Among the Star's findings:
• Students in charter schools score slightly higher than traditional public school counterparts overall in the AIMS test in lower grades. But there is a 30 percentage point gap in how many of their students pass the high school AIMS test compared with district schools.
• While it's clear that some charter schools do excellent work, problems at others can persist for years. The state has revoked charter licenses only 14 times — and poor academic performance was specifically identified in only one case.
• The Arizona State Board for Charter Schools has only seven staff positions — and only five are filled — to oversee 502 charter schools. Regulators visit a school once in each of its first two years and may never go back.
• Information about how schools spend public dollars and about complaints and other problems is difficult to obtain. Instead of going to your local school district office, you must drive to Phoenix to look at records. In Arizona, you can go online to check whether gas stations pass inspection, but not charter schools.

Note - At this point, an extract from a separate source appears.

["N", 0.5, 0.3333, 0.38], ["N", 0.6667, 0.6667, 0.38], ["N", 0.8333, 1.0, 0.38], ["N", 0.6667, 0.1667, 0.38], ["N", 0.8333, 0.5, 0.38], ["N", 0.0, 0.8333, 0.38], ["N", 1.0, 0.3333, 0.38], ["H", 0.3333, 1.0, 0.3572], ["H", 0.1667, 0.1667, 0.3572], ["H", 0.3333, 0.5, 0.3572], ["H", 0.5, 0.8333, 0.3572], ["H", 0.6667, 0.6667, 0.3572], ["H", 0.6667, 0.1667, 0.3572], ["H", 0.8333, 0.5, 0.3572], ["H", 0.0, 0.8333, 0.3572], ["H", 1.0, 0.3333, 0.3572], ["Ga", 0.0059, 0.5048, 0.9996], ["Ga", 0.169, 0.8383, 0.9996], ["Ga", 0.9954, 0.9988, 0.0019], ["Ga", 0.1672, 0.3352, 0.0004], ["Ga", 0.3386, 0.6694, 0.999], ["Ga", 0.3405, 0.1699, 0.0012], ["Ga", 0.5027, 0.5052, 0.9988], ["Ga", 0.6682, 0.8334, 0.0026], ["Ga", 0.5033, 0.0016, 0.9996], ["Ga", 0.6697, 0.3358, 0.0007], ["Ga", 0.8383, 0.6685, 0.999], ["Ga", 0.8339, 0.1717, 0.0004], ["N", 0.1731, 0.6722, 0.0136], ["N", 0.3361, 0.0011, 0.0146], ["N", 0.1688, 0.1669, 0.0135], ["N", 0.337, 0.5026, 0.0141], ["N", 0.5012, 0.8345, 0.0144], ["N", 0.504, 0.34, 0.0142], ["N", 0.6715, 0.6672, 0.0142], ["N", 0.832, 0.0035, 0.0156], ["N", 0.6673, 0.1698, 0.0148], ["N", 0.8379, 0.5019, 0.0139], ["N", 0.0003, 0.834, 0.0147], ["N", 0.001, 0.337, 0.0145], ["Ga", 0.168, 0.6676, 0.0574], ["Ga", 0.3336, 0.9996, 0.0578], ["Ga", 0.1672, 0.1669, 0.0576], ["Ga", 0.3343, 0.5007, 0.0576], ["Ga", 0.4994, 0.8334, 0.0579], ["Ga", 0.5008, 0.3349, 0.0578], ["Ga", 0.6675, 0.666, 0.0578], ["Ga", 0.833, 0.0008, 0.0586], ["Ga", 0.6667, 0.1669, 0.058], ["Ga", 0.8343, 0.5003, 0.0576], ["Ga", 0.9998, 0.8328, 0.0579], ["Ga", 0.9998, 0.334, 0.0578], ["N", 0.0, 0.5, 0.0722], ["N", 0.1667, 0.8333, 0.0722], ["N", 0.0, 0.0, 0.0722], ["N", 0.1667, 0.3333, 0.0722], ["N", 0.3333, 0.6667, 0.0722], ["N", 0.3333, 0.1667, 0.0722], ["N", 0.5, 0.5, 0.0722], ["N", 0.6667, 0.8333, 0.0722], ["N", 0.5, 0.0, 0.0722], ["N", 0.6667, 0.3333, 0.0722], ["N", 0.8333, 0.6667, 0.0722], ["N", 0.8333, 0.1667, 0.0722], ["Ga", 0.0, 0.5, 0.1159], ["Ga", 0.1667, 0.8333, 0.1159], ["Ga", 0.0, 0.0, 0.1159], ["Ga", 0.1667, 0.3333, 0.1159], ["Ga", 0.3333, 0.6667, 0.1159], ["Ga", 0.3333, 0.1667, 0.1159], ["Ga", 0.5, 0.5, 0.1159], ["Ga", 0.6667, 0.8333, 0.1159], ["Ga", 0.5, 0.0, 0.1159], ["Ga", 0.6667, 0.3333, 0.1159], ["Ga", 0.8333, 0.6667, 0.1159], ["Ga", 0.8333, 0.1667, 0.1159], ["N", 0.1667, 0.6667, 0.1302], ["N", 0.3333, 1.0, 0.1302], ["N", 0.1667, 0.1667, 0.1302], ["N", 0.3333, 0.5, 0.1302], ["N", 0.5, 0.8333, 0.1302], ["N", 0.5, 0.3333, 0.1302], ["N", 0.6667, 0.6667, 0.1302], ["N", 0.8333, 1.0, 0.1302], ["N", 0.6667, 0.1667, 0.1302], ["N", 0.8333, 0.5, 0.1302], ["N", 0.0, 0.8333, 0.1302], ["N", 1.0, 0.3333, 0.1302], ["Ga", 0.1667, 0.6667, 0.1738], ["Ga", 0.3333, 1.0, 0.1738], ["Ga", 0.1667, 0.1667, 0.1738], ["Ga", 0.3333, 0.5, 0.1738], ["Ga", 0.5, 0.8333, 0.1738], ["Ga", 0.5, 0.3333, 0.1738], ["Ga", 0.6667, 0.6667, 0.1738], ["Ga", 0.8333, 1.0, 0.1738], ["Ga", 0.6667, 0.1667, 0.1738], ["Ga", 0.8333, 0.5, 0.1738], ["Ga", 0.0, 0.8333, 0.1738], ["Ga", 1.0, 0.3333, 0.1738], ["N", 0.0, 0.5, 0.1881], ["N", 0.1667, 0.8333, 0.1881], ["N", 0.0, 0.0, 0.1881], ["N", 0.1667, 0.3333, 0.1881], ["N", 0.3333, 0.6667, 0.1881], ["N", 0.3333, 0.1667, 0.1881], ["N", 0.5, 0.5, 0.1881], ["N", 0.6667, 0.8333, 0.1881], ["N", 0.5, 0.0,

• Some administrators make salaries that don't seem on par with academic performance, and some have salaries that rival superintendents of much-larger districts. Taxpayers are in the dark about how much some operators make because budget information submitted to the state Education Department is sparse. And 12 percent of the schools are for-profit ventures that don't file federal forms required of nonprofits that would provide more details on their operations.
• The charter board isn't required to weigh in on complaints to determine their validity in the same way that, say, the boards that oversee doctors or lawyers are. The board does investigate if it gets a complaint that a school is charging tuition, for example, or if the school is endangering the health and safety of students. But, generally, complaints and the school's response just get put in the file for public review.